**EXERCISE PROMPT:** According to the article on Bully Check, in which region are job applicants to ClubsNSW investigated as to whether they were bullies at school?

+++ PAGE EXTRACT

In an attempt to address bullying in schools, ClubsNSW are piloting Bully Check. This program involves those who apply for jobs with ClubsNSW in the Murray region, being investigated as to whether or not they were bullies at school. If they were, then ClubsNSW will not employ them.

On the surface at least, this seems like a large employer trying to do its part for kids in the community – their thinking is if bullies believe their actions will impact upon their long term employment prospects, the bullying behaviours will cease.

The Daily Telegraph suggests that this program has the backing of the O’Farrell government, but in the same article it claims that’s NSW Education Minister, Adrian Piccoli does not endorse the program. Whilst meaning well, Bully Check appears to be too simplistic a model to have any real impact on bullying in schools.

However, the Daily Telegraph also reported on a program that does appear to be having some success. Funding has been given over to establish Student Support Officers (SSOs) whose primary role is to focus on social issues – such as bullying – that may otherwise come across the desk of an overworked school counselor or teacher. By having SSOs who are dedicated to focusing on these issues, the report claims one school in particular has managed to “stamp out” bullying.

++++++
+++ LISTED ENTRIES

PET-OMat-S+D3(BJ) (machine-learned potential) predicts that orthorhombic Cs4Au2PBi (Amm2, #38) has a K0 of 18 GPa.
r2SCANh predicts that 4H-SiC has a theoretical minimum direct band gap of 4.436 eV. In the lab, SiC (3C, F-43m) shows a smallest direct gap of 5.8 eV (X5v-X1c critical point transition, assigned with band calculation, reflectivity).
Stillinger-Weber (force field) predicts that rhombohedral ordered Cd0.4Zn0.6S0.2Te0.8 (R3m, #160) has an elastic stiffness constant C44 of 21.12 GPa, a Poisson's ratio (Hill) of 0.321, a speed of sound (longitudinal, polycrystalline) of 3.784 km/s, a transverse wave speed cT in a polycrystalline solid of 1.942 km/s and a ΘD (elastic) of 212.2 K.
BEEF-vdW gives tetragonal Cd2ScPd3 (P4/mmm, #123) a formation enthalpy of -0.60 eV atom⁻¹.
TM predicts that orthorhombic Cd2LaRh (Cmcm, #63) has a density of states within about 0.2 eV of the Fermi energy of 0.573 states/eV per atom.
MACE-MPA-0 (machine-learned potential) gives orthorhombic Mn2Fe3Ga3 (Pmmm, #47) a min. optical phonon freq. at Γ (imag. as negative) of 103.5 cm-1.
DFT (r2SCAN) gives Sc2PdZn (Fm-3m) an elastic stiffness constant C44 of 51.38 GPa, a Poisson's ratio (Hill) of 0.318, a speed of sound (longitudinal, polycrystalline) of 5.124 km/s, a transverse wave speed cT in a polycrystalline solid of 2.645 km/s and a ΘD (elastic) of 335.0 K.
r2SCAN+rVV10 gives C14H10 (P21) an orientationally averaged effective hole mass (harmonic average) of 2.182 mₑ.
DFT (r2SCAN) predicts that tetragonal Pt4NiAg (P4/mmm, #123) (no spin) has a lattice parameter a of 2.760 angstrom, a density of 17.70 g/cc and a mean nearest-neighbor separation of 2.672 angstrom.
hybrid DFT (HSE06) gives tetragonal Ru3CoNiAl5 (P4mm, #99) (at 12 GPa) a theoretical bandgap energy of 0.00 eV.
r2SCAN+D3(BJ) gives trigonal MgAl2GeO6 (P-3m1, #164) a volume of 10.4 Å3/atom.
DFT (r2SCAN) gives orthorhombic ordered Sn0.75Ge0.25O2 (Pmmm, #47) (+1% biaxial strain in the (010) plane, other dimensions held) a mean nearest-neighbor separation of 2.004 angstrom, a shortest O–neighbor distance in the first coordination shell of 1.935 angstrom and a maximum first-shell bond length around oxygen of 2.141 angstrom.
mBJ gives Ga7AlN8 (Cm) (at 8 GPa) an orientationally averaged effective hole mass (harmonic average) of 0.729 mₑ.
SevenNet-0 (machine-learned potential) gives monoclinic ordered PdNiSn0.5Ge0.5 (C2/m, #12) an arithmetic mean of the Voigt and Reuss shear moduli of 30.35 GPa, a polycrystalline Young's modulus (Hill) of 85.30 GPa, a Poisson's ratio (Hill) of 0.405, a speed of sound (longitudinal, polycrystalline) of 4.442 km/s, a transverse wave speed cT in a polycrystalline solid of 1.775 km/s and a ΘD (elastic) of 242.8 K.
DFT-PBEsol predicts that Ga4As3Bi (P-43m) (+1.5% shear strain between [001] and [110]) (remark: doubtful: the k-mesh, or the interpolation on it, may be too coarse) has a shortest Bi–neighbor distance in the first coordination shell of 2.642 angstrom and a maximum first-shell bond length around bismuth of 2.651 angstrom.
PET-OMat-S (machine-learned potential) predicts that cubic Li3ReH6 (Fm-3m, #225) has a volume of 9.1 Å3/atom.
DFT (r2SCAN) gives orthorhombic AgCu4CoSn2 (Pmm2, #25) (-1% biaxial strain in the (010) plane) a magnetic moment of 0.23 μB per atom.
DFT (r2SCAN) predicts that cubic BN (F-43m, #216) has a lattice parameter a of 3.613 angstrom, a density of 3.494 g/cc and a mean nearest-neighbor separation of 1.565 angstrom. Experimentally, BN (F-43m) has a = 3.616 Å (zincblende, X-ray powder diffraction) and a density of 3.5 g/cm³ (cubic, approximate).
MS0 gives orthorhombic Mn2N (Pnnm, #58) (+1% biaxial strain in the (001) plane) a magnetic moment of 1.61 μB per atom.
MACE-MPA-0 (machine-learned potential) gives PbV2O6 (Pmma) (remark: without LO-TO splitting) a highest phonon wavenumber at q = 0 (without LO–TO splitting) of 737 cm-1.
PET-MAD-S 1.6+D3(BJ) (machine-learned potential) gives SnZnSe2 (P3m1) (remark: without LO-TO splitting) a highest phonon wavenumber at q = 0 (without LO–TO splitting) of 262 cm-1.
DFT (LDA) predicts that beta-MoB (+0.5% biaxial strain in the (100) plane) has a density of states within about 0.2 eV of the Fermi energy of 0.465 states/eV per atom and a Fermi velocity averaged over the Fermi surface of 5.629 10⁵ m/s.
DFT (LDA) predicts that rhombohedral CdBi2S4 (R-3m, #166) has a volume of 22.8 Å3/atom.
TPSS gives hexagonal CrN (P-6m2, #187) (remark: doubtful: it includes the strain energy of another functional's geometry) a formation enthalpy of -0.50 eV atom⁻¹. As measured, CrN (fcc metal lattice, Fm-3m) has a formation enthalpy of -123 kJ/mol (298 K).
MACE-MPA-0 (machine-learned potential) predicts that hexagonal Sc2GeN (P63/mmc, #194) (remark: without LO-TO splitting) has a highest phonon wavenumber at q = 0 (without LO–TO splitting) of 414 cm-1.
DFT (r2SCAN) predicts that tetragonal IrCuZnGa (I-4m2, #119) (-1.2% biaxial strain in the (001) plane) has a lattice parameter a of 3.775 angstrom, a c-axis length of 7.429 angstrom, a density of 12.26 g/cc, a mean nearest-neighbor separation of 2.648 angstrom, a shortest Zn–neighbor distance in the first coordination shell of 2.648 angstrom and a maximum first-shell bond length around zinc of 2.669 angstrom.
r2SCAN+D3(BJ) predicts that tetragonal XeF2 (I4/mmm, #139) (+0.75% uniaxial strain along [001]) has a theoretical bandgap energy of 3.20 eV.
revPBE0 gives rhombohedral RbYIn2Br6 (R3, #146) a theoretical bandgap energy of 4.87 eV.
DFT (LDA) gives trigonal Fe3CoPdNi (P3m1, #156) a density of states within about 0.2 eV of the Fermi energy of 0.950 states/eV per atom, a spin polarisation in the vicinity of the Fermi level of -23.72 %, a maximum site-projected spin moment of 2.580 μ_B, a magneto-crystalline anisotropy energy per atom (positive values indicate an easy axis) of 0.010 meV per atom, a Ku of 0.146 MJ/m³ and an orbital magnetic moment of the most magnetic element of 0.059 μ_B.
DFT-PBEsol predicts that La2Mn2CGe2 (C2/m) has a formation enthalpy of -0.54 eV atom⁻¹.
PBEsol+D3(BJ) gives AlAsSSe3 (P1) (remark: doubtful) an orientationally averaged effective hole mass (harmonic average) of 1.135 mₑ.
hybrid DFT (HSE06) gives tetragonal Na2TlNbO4 (I-42m, #121) a theoretical minimum direct band gap of 4.734 eV.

First-principles data

Calculations on WMoSi4 (space group Cmmm) with r²SCAN yield a mean density of states in a window of roughly ±0.2 eV centred on EF of 0.069 states/eV per atom.
With MACE-MPA-0 (machine-learned potential), we obtain for HfZrNbN3 (space group Imm2) a formation enthalpy of -1.52 eV/atom.
With PBE0, we obtain for the neutral point defect V(N) (next to 4 Al) in GaAlNP (space group P3m1) ((0001) biaxial strain ε = -1% (indexed on the ordered crystal's axes), 32 atoms per cell) (remark: doubtful) a total spin moment per cell of 0.500 μB and a largest single-site spin moment (m_max) of 0.060 μB.
With GGA-PBEsol, we obtain for the (110) surface of zinc-blende SiGe (space group F-43m) (3.9 Å film, hydrogen-capped) a z_max − z_min of the non-H nuclei in the slab of 1.912 angstrom and a shortest distance between non-H atoms of 2.376 angstrom.
Calculations on a neutral Bi-on-Ga antisite in GaAlBi2 (space group P3m1) (36-atom cell, from the pure elements) with PET-OMat-S (machine-learned potential) yield a formation energy of 0.76 eV.
Calculations on MoW5CoIr (space group Pmm2) with PET-OMat-S (machine-learned potential) yield a cell volume per atom of 15.4 Å³/atom.
With GGA-PBE, we obtain for HfZr2TiSi8 (space group Cm) a mean density of states in a window of roughly ±0.4 eV centred on EF of 0.268 states/eV per atom.
Calculations on the (11-20) surface of Cd2SeTe (space group P3m1) (4.5 Å film) with revPBE yield an IP of 5.68 eV.
Calculations on the (010) surface of VPtNi (space group Imm2) (11.0 Å film) with GGA-PBE yield a mean density of states in a window of roughly ±0.2 eV centred on EF of 1.274 states/eV per atom.
With GGA-PBEsol, we obtain for a neutral La vacancy in LaNi2Si (space group R-3m) (32-atom cell) a mean density of states in a window of roughly ±0.4 eV centred on EF of 0.701 states/eV per atom.
Calculations on the point defect In(Ge) (site 2 of 2) in Ge5SiN8 (space group I-4) (1 of 10 replaced) with r²SCAN yield a unit-cell edge length a of 6.865 angstrom, a c of 6.752 angstrom, a mean dopant-site bond length (CN = 4) of 2.088 angstrom and an atomic volume change ΔΩ/Ω0 of 3.422 %.
With PBE+D3(BJ), we obtain for MoSeTe (space group P63mc) a single-crystal elastic constant C13 of 15.68 GPa, a single-crystal elastic constant C33 of 71.95 GPa, a single-crystal elastic constant C44 of 26.88 GPa and a ν_VRH of 0.193.
With GGA-PBE, we obtain for the (10-10) surface of AlCu (space group R-3m) (4.8 Å film) a mean nearest-neighbor separation of 2.494 angstrom, a film thickness t from the outermost nuclear positions of 4.099 angstrom and a shortest interatomic distance d_min of 2.486 angstrom.
Calculations on VTaC2(110) (space group P4/mmm) (6.5 Å slab) with SevenNet-0 (machine-learned potential) yield a specific surface energy of 1.49 J/m².
Calculations on Al2PAs (space group Pm) with PET-MAD-S 1.6 (machine-learned potential) yield a cell volume per atom of 21.7 Å³/atom.
With SevenNet-l3i5 (machine-learned potential), we obtain for the point defect S(N) in HfNbCN (space group P3m1) (1 of 9 replaced) an energy of substitution of 1.56 eV.
Calculations on the neutral point defect V(Sb) in K2SbNbO6 (space group Pmm2) (relative to the pure elements, supercell of 40 atoms) with PET-OMat-S (machine-learned potential) yield a formation energy of 10.65 eV.
Calculations on lithium-intercalated graphite (LiC6) with r²SCAN yield a cell volume per atom of 8.4 Å³/atom.
With PBE+D3, we obtain for a 2D sheet of BiSbS2I2 (space group Pmn21) (2 ML) (remark: doubtful) a hole effective mass (harmonic mean over directions) of 1.136 m_e.
Calculations on the neutral point defect V(Ti) in C49 titanium disilicide (supercell of 30 atoms) with revTPSS yield a mean density of states in a window of roughly ±0.4 eV centred on EF of 0.283 states/eV per atom.
With GGA-PBEsol, we obtain for LiTi2S4 (space group Fd-3m) a unit-cell edge length a of 10.04 angstrom.
Calculations on Co2Al5 (space group C2/m) with DFT-LDA yield a unit-cell edge length a of 11.64 angstrom, a b-axis length of 2.670 angstrom, a c of 6.226 angstrom, a ρ_calc of 4.545 g/cm3, a mean nearest-neighbor separation of 2.451 angstrom and an angle β between the conventional lattice vectors a and c of 107.3 deg. When Co2Al5 (P63/mmc) is measured, the density is 4.329 g/cm³ (X-ray).
Calculations on chromium tetraboride(110) (space group Immm) (7.3 Å slab) with MACE-MPA-0 (machine-learned potential) yield a specific surface energy of 2.37 J/m².
Calculations on a 2D sheet of diantimony tritelluride (space group Pnma) (3 ML) with DFT-LDA yield an IP of 4.51 eV.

++++++

**RESPONSE:** The Murray region.